__Exercise prompt__.
Word for word, restate every line of the material.

__Supplied data__.

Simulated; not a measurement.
{"formula": "Fe9Rh7", "space_group": "Pm-3m", "property": "magnetic moments under pressure", "method": {"name": "r²SCAN, from cells of slightly less and more volume with the shape and atoms relaxed, at 0 K", "program": "dft", "known_error": "In our tests of r²SCAN on three strongly magnetic metals, the net moment's fall with pressure was within 12% of the measured one in two of them, but three times too small in YFe₂, and in 29 crystals whose d ln m/d ln V was 1 or more, another meta-GGA found no magnetic order in half, and typically differed by a factor of two in the rest."}, "notes": ["The remaining notes are on the crystal's structure and ground state.", "r²SCAN can give a metal moments that are too large, or that the real one lacks, and can choose the wrong order."], "caution": "The crystal's structure or ground state is in some doubt; see the notes after the results.", "structure": {"cell": {"a": 5.96}, "sites": [["Fe", "1a", 0, 0, 0], ["Fe", "8g", 0.2473, 0.2473, 0.2473], ["Rh", "1b", 0.5, 0.5, 0.5], ["Rh", "3c", 0, 0.5, 0.5], ["Rh", "3d", 0.5, 0, 0]], "relaxed_in": "r²SCAN", "starting_structure": "a guess, made by putting other elements into another crystal's structure, and relaxing or resizing it with learned potentials"}, "values": {"log_moment_slope_with_log_volume": 0.38, "hydrostatic_bulk_modulus_GPa": 203}, "ground_state": {"method": "r²SCAN", "program": "dft", "energy_above_hull_meV_per_atom": 0, "magnetic_order": "ferromagnetic"}, "notes_on_the_results": {"notes": ["With 2% less and more volume (steps of 0.02 in ln V), and the shape and atoms relaxed, in the same magnetic order, the pressure changes by +4.31 and −3.81 GPa, which is a bulk modulus of 203 GPa.", "The integral of the spin density's size, which is 2.42 μB per atom, changes by −0.67% when squeezed and by +0.84% when stretched, so d ln m/d ln V is 0.38. The net moment changes by −0.185 and +0.268 μB per formula unit.", "The remaining notes are on the crystal's structure and ground state.", "The ground state leaves out spin–orbit coupling, which is strong on Rh, and can change or remove the moments, and with them the order and any gap."]}, "run_times": {"this_property": ["r²SCAN relaxation in a fixed cell, 3 runs (16 atoms, 500 k-points, spin-polarised, 3 steps): 19 to 23 s each on 16 vCPUs (AMD EPYC), summing to 65 s."]}}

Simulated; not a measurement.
{"formula": "Ag2Mo3O10", "space_group": "C2/m", "property": "band gap under pressure", "method": {"name": "r²SCAN, from cells of slightly less and more volume with the shape and atoms relaxed, at 0 K", "program": "dft", "known_error": "In our tests of r²SCAN on nine mostly stiff crystals without moments, the gap's dE/d ln V was on average 1.0 eV from the measured one and its dE/dP 7 meV per GPa, though a soft crystal's error per GPa can be many times that."}, "notes": ["The remaining notes are on the crystal's structure and ground state.", "r²SCAN puts Cu's and Ag's filled d levels too high, so such a compound's gap is typically 0.8 to 1.5 eV too narrow, and can close."], "caution": "Some of these results are doubtful; see the notes after them.", "structure": {"cell": {"a": 17.953, "b": 5.85, "c": 9.602, "beta": 113.36}, "sites": [["Ag", "4i", 0.0315, 0, 0.3694], ["Ag", "4i", 0.2445, 0, 0.534], ["Mo", "4g", 0, 0.2534, 0], ["Mo", "4i", 0.3131, 0, 0.984], ["Mo", "4i", 0.4004, 0, 0.4329], ["O", "4e", 0.25, 0.25, 0], ["O", "4h", 0, 0.3015, 0.5], ["O", "4i", 0.0353, 0, 0.1429], ["O", "4i", 0.2807, 0, 0.7923], ["O", "4i", 0.3595, 0, 0.2334], ["O", "4i", 0.4636, 0, 0.8561], ["O", "8j", 0.0996, 0.2793, 0.982], ["O", "8j", 0.1439, 0.271, 0.5041]], "relaxed_in": "r²SCAN", "starting_structure": "a calculated one from the Alexandria database"}, "values": {"gap_slope_with_pressure_meV_per_GPa": -34.5, "gap_slope_with_log_volume_eV": 1.83, "least_direct_gap_slope_with_log_volume_eV": 1.61, "hydrostatic_bulk_modulus_GPa": 53.1}, "ground_state": {"method": "r²SCAN", "program": "dft", "energy_above_hull_meV_per_atom": 128, "band_gap_eV": 0.13, "magnetic_order": "none"}, "notes_on_the_results": {"notes": ["With 1% less and more volume (steps of 0.01 in ln V), and the shape and atoms relaxed, the pressure changes by +0.52 and −0.54 GPa, which is a bulk modulus of 53.1 GPa. Each 1% of volume changes a by 0.13%, b by 0.11% and c by 0.57%, and the angles too.", "The r²SCAN gap changes by −19 meV when squeezed and by +18 meV when stretched, so dE/d ln V is 1.83 eV and dE/dP is −34.5 meV per GPa.", "The least direct gap changes by −16 meV when squeezed and by +16 meV when stretched, so its dE/d ln V is 1.61 eV and its dE/dP is −30.3 meV per GPa.", "A small strain leads to a lower energy, so the structure may be unstable, and these results are for it with its symmetry kept."]}, "run_times": {"this_property": ["r²SCAN relaxation in a fixed cell, 7 runs (30 atoms, 108 k-points): from 43 s (4 steps) to 2.7 min (7 steps) on 16 vCPUs (Intel Xeon), summing to 11 min.", "r²SCAN single point with band energies, 3 runs (30 atoms, 60 k-points, bands at 111 k-points): 31 to 41 s each on 16 vCPUs (Intel Xeon), summing to 1.8 min.", "Together these used 3.3 vCPU-hours."]}}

__Solution to this problem__.
Simulated; not a measurement.
{"formula": "Fe9Rh7", "space_group": "Pm-3m", "property": "magnetic moments under pressure", "method": {"name": "r²SCAN, from cells of slightly less and more volume with the shape and atoms relaxed, at 0 K", "program": "dft", "known_error": "In our tests of r²SCAN on three strongly magnetic metals, the net moment's fall with pressure was within 12% of the measured one in two of them, but three times too small in YFe₂, and in 29 crystals whose d ln m/d ln V was 1 or more, another meta-GGA found no magnetic order in half, and typically differed by a factor of two in the rest."}, "notes": ["The remaining notes are on the crystal's structure and ground state.", "r²SCAN can give a metal moments that are too large, or that the real one lacks, and can choose the wrong order."], "caution": "The crystal's structure or ground state is in some doubt; see the notes after the results.", "structure": {"cell": {"a": 5.96}, "sites": [["Fe", "1a", 0, 0, 0], ["Fe", "8g", 0.2473, 0.2473, 0.2473], ["Rh", "1b", 0.5, 0.5, 0.5], ["Rh", "3c", 0, 0.5, 0.5], ["Rh", "3d", 0.5, 0, 0]], "relaxed_in": "r²SCAN", "starting_structure": "a guess, made by putting other elements into another crystal's structure, and relaxing or resizing it with learned potentials"}, "values": {"log_moment_slope_with_log_volume": 0.38, "hydrostatic_bulk_modulus_GPa": 203}, "ground_state": {"method": "r²SCAN", "program": "dft", "energy_above_hull_meV_per_atom": 0, "magnetic_order": "ferromagnetic"}, "notes_on_the_results": {"notes": ["With 2% less and more volume (steps of 0.02 in ln V), and the shape and atoms relaxed, in the same magnetic order, the pressure changes by +4.31 and −3.81 GPa, which is a bulk modulus of 203 GPa.", "The integral of the spin density's size, which is 2.42 μB per atom, changes by −0.67% when squeezed and by +0.84% when stretched, so d ln m/d ln V is 0.38. The net moment changes by −0.185 and +0.268 μB per formula unit.", "The remaining notes are on the crystal's structure and ground state.", "The ground state leaves out spin–orbit coupling, which is strong on Rh, and can change or remove the moments, and with them the order and any gap."]}, "run_times": {"this_property": ["r²SCAN relaxation in a fixed cell, 3 runs (16 atoms, 500 k-points, spin-polarised, 3 steps): 19 to 23 s each on 16 vCPUs (AMD EPYC), summing to 65 s."]}}

Simulated; not a measurement.
{"formula": "Ag2Mo3O10", "space_group": "C2/m", "property": "band gap under pressure", "method": {"name": "r²SCAN, from cells of slightly less and more volume with the shape and atoms relaxed, at 0 K", "program": "dft", "known_error": "In our tests of r²SCAN on nine mostly stiff crystals without moments, the gap's dE/d ln V was on average 1.0 eV from the measured one and its dE/dP 7 meV per GPa, though a soft crystal's error per GPa can be many times that."}, "notes": ["The remaining notes are on the crystal's structure and ground state.", "r²SCAN puts Cu's and Ag's filled d levels too high, so such a compound's gap is typically 0.8 to 1.5 eV too narrow, and can close."], "caution": "Some of these results are doubtful; see the notes after them.", "structure": {"cell": {"a": 17.953, "b": 5.85, "c": 9.602, "beta": 113.36}, "sites": [["Ag", "4i", 0.0315, 0, 0.3694], ["Ag", "4i", 0.2445, 0, 0.534], ["Mo", "4g", 0, 0.2534, 0], ["Mo", "4i", 0.3131, 0, 0.984], ["Mo", "4i", 0.4004, 0, 0.4329], ["O", "4e", 0.25, 0.25, 0], ["O", "4h", 0, 0.3015, 0.5], ["O", "4i", 0.0353, 0, 0.1429], ["O", "4i", 0.2807, 0, 0.7923], ["O", "4i", 0.3595, 0, 0.2334], ["O", "4i", 0.4636, 0, 0.8561], ["O", "8j", 0.0996, 0.2793, 0.982], ["O", "8j", 0.1439, 0.271, 0.5041]], "relaxed_in": "r²SCAN", "starting_structure": "a calculated one from the Alexandria database"}, "values": {"gap_slope_with_pressure_meV_per_GPa": -34.5, "gap_slope_with_log_volume_eV": 1.83, "least_direct_gap_slope_with_log_volume_eV": 1.61, "hydrostatic_bulk_modulus_GPa": 53.1}, "ground_state": {"method": "r²SCAN", "program": "dft", "energy_above_hull_meV_per_atom": 128, "band_gap_eV": 0.13, "magnetic_order": "none"}, "notes_on_the_results": {"notes": ["With 1% less and more volume (steps of 0.01 in ln V), and the shape and atoms relaxed, the pressure changes by +0.52 and −0.54 GPa, which is a bulk modulus of 53.1 GPa. Each 1% of volume changes a by 0.13%, b by 0.11% and c by 0.57%, and the angles too.", "The r²SCAN gap changes by −19 meV when squeezed and by +18 meV when stretched, so dE/d ln V is 1.83 eV and dE/dP is −34.5 meV per GPa.", "The least direct gap changes by −16 meV when squeezed and by +16 meV when stretched, so its dE/d ln V is 1.61 eV and its dE/dP is −30.3 meV per GPa.", "A small strain leads to a lower energy, so the structure may be unstable, and these results are for it with its symmetry kept."]}, "run_times": {"this_property": ["r²SCAN relaxation in a fixed cell, 7 runs (30 atoms, 108 k-points): from 43 s (4 steps) to 2.7 min (7 steps) on 16 vCPUs (Intel Xeon), summing to 11 min.", "r²SCAN single point with band energies, 3 runs (30 atoms, 60 k-points, bands at 111 k-points): 31 to 41 s each on 16 vCPUs (Intel Xeon), summing to 1.8 min.", "Together these used 3.3 vCPU-hours."]}}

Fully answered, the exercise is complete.